* **WHAT TO WORK ON**: Search the records for the string "PBEsol", then copy each line that has it.

+++ TASK INPUT +++

First-principles data

Calculations on Co2 Mg1 N1 Ni1 [P4/mmm, no. 123] with PET-OMat-S (machine-learned potential) yield an atomic volume of 11.0 Å^3/atom.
PBEsol run on Al3P2As (space group C2/m) (remark: doubtful) finished: total (electronic + ionic) dielectric constant = 14.1
vdW-DF2 run on In2Ga2PAs3 (space group P3m1), +3.6% uniaxial strain along [0001], other dimensions held finished: strain energy = 10.34 meV/atom, uniaxial normal stress (compression negative) = 3.049 GPa
HSE06 run on V4C3 (space group C2/m) finished: θD from elastic constants = 779.4 K
PBEsol run on Ti2InB6 (space group R-3m) finished: E_f = -0.41 eV/atom
PET-MAD-S 1.6 (machine-learned potential) run on TiPt2In (space group P4/mmm), on the lattice of ScPt2In finished: lowest optical phonon frequency at Γ (imaginary shown as negative) = 41.20 1/cm
r²SCAN+D3(BJ)-ATM run on CsInCl3 (space group R-3) finished: highest Gamma-point phonon wavenumber of the calculated cell = 260.6 1/cm
PBEsol run on Li2GaScO4 (space group P2/m) (remark: without LO-TO splitting) finished: highest Γ-point phonon frequency = 585 1/cm
PET-OMat-S+D3(BJ) (machine-learned potential) run on WSSe (space group R3m), at 2 GPa finished: atomic volume = 18.0 Å3/atom
r2SCAN run on La3SbBi2 (space group P-3m1) finished: E_f = -1.39 eV/atom
TASK run on Cs4IrO4 (space group C2/m) finished: magnetization M = 0.33 μ_B/atom
HSE06 run on Ca3Zn3S4Te2 (space group P3m1) (remark: doubtful: it includes the strain energy of another functional's geometry) finished: E_f = -1.16 eV/atom
PBE0 run on Cu2InGaTe4 (space group I-4), +1.5% biaxial strain in the (110) plane finished: calculated direct band gap = 1.544 eV [measured: Cu2InGaTe4 (alloy, I-42d): band gap 1.27 eV (film, optical absorption)]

+++

* **FINISHED TASK**:
PBEsol run on Al3P2As (space group C2/m) (remark: doubtful) finished: total (electronic + ionic) dielectric constant = 14.1
PBEsol run on Ti2InB6 (space group R-3m) finished: E_f = -0.41 eV/atom
PBEsol run on Li2GaScO4 (space group P2/m) (remark: without LO-TO splitting) finished: highest Γ-point phonon frequency = 585 1/cm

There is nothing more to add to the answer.